After the EIR verifies the device information, the request will be forwarded to the NEIR for further action. The NEIR, after necessary verifications, shall shift the IMEI from the previous list (except BL) to lost/stolen list (LSL), thereby blocking access to all MNO networks. If the IMEI is already blacklisted, it will remain there and no further action will be taken, say the draft guidelines.
According to the draft guidelines, subscribers will request access to MNOs who will record the IMEI, mobile station international subscriber directory number (MSISDN), international mobile subscriber identity (IMSI) and other attributes in the EIR of their own subscribers. The EIR will check whether the device (IMEI) is a valid device type other than mobile phones by the device ID flag—vehicle trackers, digital utility meters, modems, etc. The EIR will allow it network access.
If the device is detected to be a mobile phone, the EIR will check if the composite number (IMEI) is in the BL and/or Lost/Stolen List (LSL) provided by the NEIR. If the device is in the BL and/or LSL, the EIR will deny it access to the network, the guideline says.
If not, the EIR will check the White List (WL)/Grey List(GL)/Roaming List (RL), and if the composite number (IMEI+MSISDN) exists, the EIR will allow network access.
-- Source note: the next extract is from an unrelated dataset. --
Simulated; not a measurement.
{"formula": "Pd2TaIn", "space_group": "P4/mmm", "property": "plasma frequency and Fermi velocity", "method": {"name": "r²SCAN", "program": "The DFT code and BoltzTraP2 26.3.1", "known_error": "In our tests on 28 metals, its plasma frequencies missed the measured ones by 13% in the median and were mostly too high, most of all in the magnets Fe and FeSn, at 1.7 and 2.6 times the measured."}, "notes": ["BoltzTraP2 interpolated the bands from 4752 irreducible k-points. The sums over the Fermi surface are at 300 K, without spin–orbit coupling. The plasma frequency is Drude's, unscreened. All electrons are taken to have one mean free path λ, which isn't calculated. Correlations that make electrons heavier are left out."], "values": {"plasma_frequency_eV": 6.11, "rms_fermi_velocity_1e5_m_per_s": 5.99, "resistivity_times_mean_free_path_1e-16_ohm_m2": 8.62, "lowest_plasma_frequency_eV": 5.81, "highest_plasma_frequency_eV": 6.25, "resistivity_times_mean_free_path_along_best_axis_1e-16_ohm_m2": 7.76, "resistivity_times_mean_free_path_along_worst_axis_1e-16_ohm_m2": 11.1}, "structure": {"cell": {"a": 2.941, "c": 7.741}, "sites": [["Pd", "2g", 0, 0, 0.2454], ["Ta", "1c", 0.5, 0.5, 0], ["In", "1d", 0.5, 0.5, 0.5]], "relaxed_in": "r²SCAN", "starting_structure": "a calculated one from the Alexandria database"}, "ground_state": {"method": "r²SCAN", "program": "dft", "energy_above_hull_meV_per_atom": 105, "magnetic_order": "none"}, "notes_on_the_results": {"notes": ["The plasma frequency is 6.25 eV in the ab plane and 5.81 along c, with a root mean square of 6.11. On their own k-mesh, these sums have 0.67 states per eV and atom at the Fermi level.", "The resistivity times λ is 7.76 × 10⁻¹⁶ Ω m² in the ab plane and 11.1 along c, with a harmonic mean of 8.62."]}, "run_times": {"this_property": ["r²SCAN single point with band energies, 7 runs (4 atoms, 845 k-points): from 10 s (bands at 115 k-points) to 16 s (bands at 693 k-points) on 4 vCPUs (AMD EPYC), summing to 88 s.", "r²SCAN single point with band energies, 4 runs (4 atoms, 845 k-points): from 9 s (bands at 1,584 k-points) to 12 s (bands at 1,768 k-points) on 16 vCPUs (AMD EPYC), summing to 40 s.", "BoltzTraP2, band interpolation and Boltzmann transport, 4 runs (4 atoms, 5 bands): from 9 s (115 irreducible k-points) to 31 s (1,768 irreducible k-points) on 4 vCPUs (AMD EPYC), summing to 64 s.", "BoltzTraP2, band interpolation and Boltzmann transport (4 atoms, 5 bands, 4,752 irreducible k-points): 96 s on 32 vCPUs (AMD EPYC).", "Together these used 72 vCPU-minutes."]}}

MNOs shall ensure compatibility in order to be connected with the NEIR including but not limited to connectivity, protocol, API etc. Necessary instructions related to integration will be given by the BTRC from time to time.
As per a draft directive on EIR, mobile phone users will have to register their handsets with the system. Any unregistered handset will not work, thereby significantly curbing illegal activities in the handset market, it added.
According to the draft guidelines, operators will create this database with the IMEI numbers of all mobile handsets as per their licence policy. There will be three categories—black, white and grey—in the database.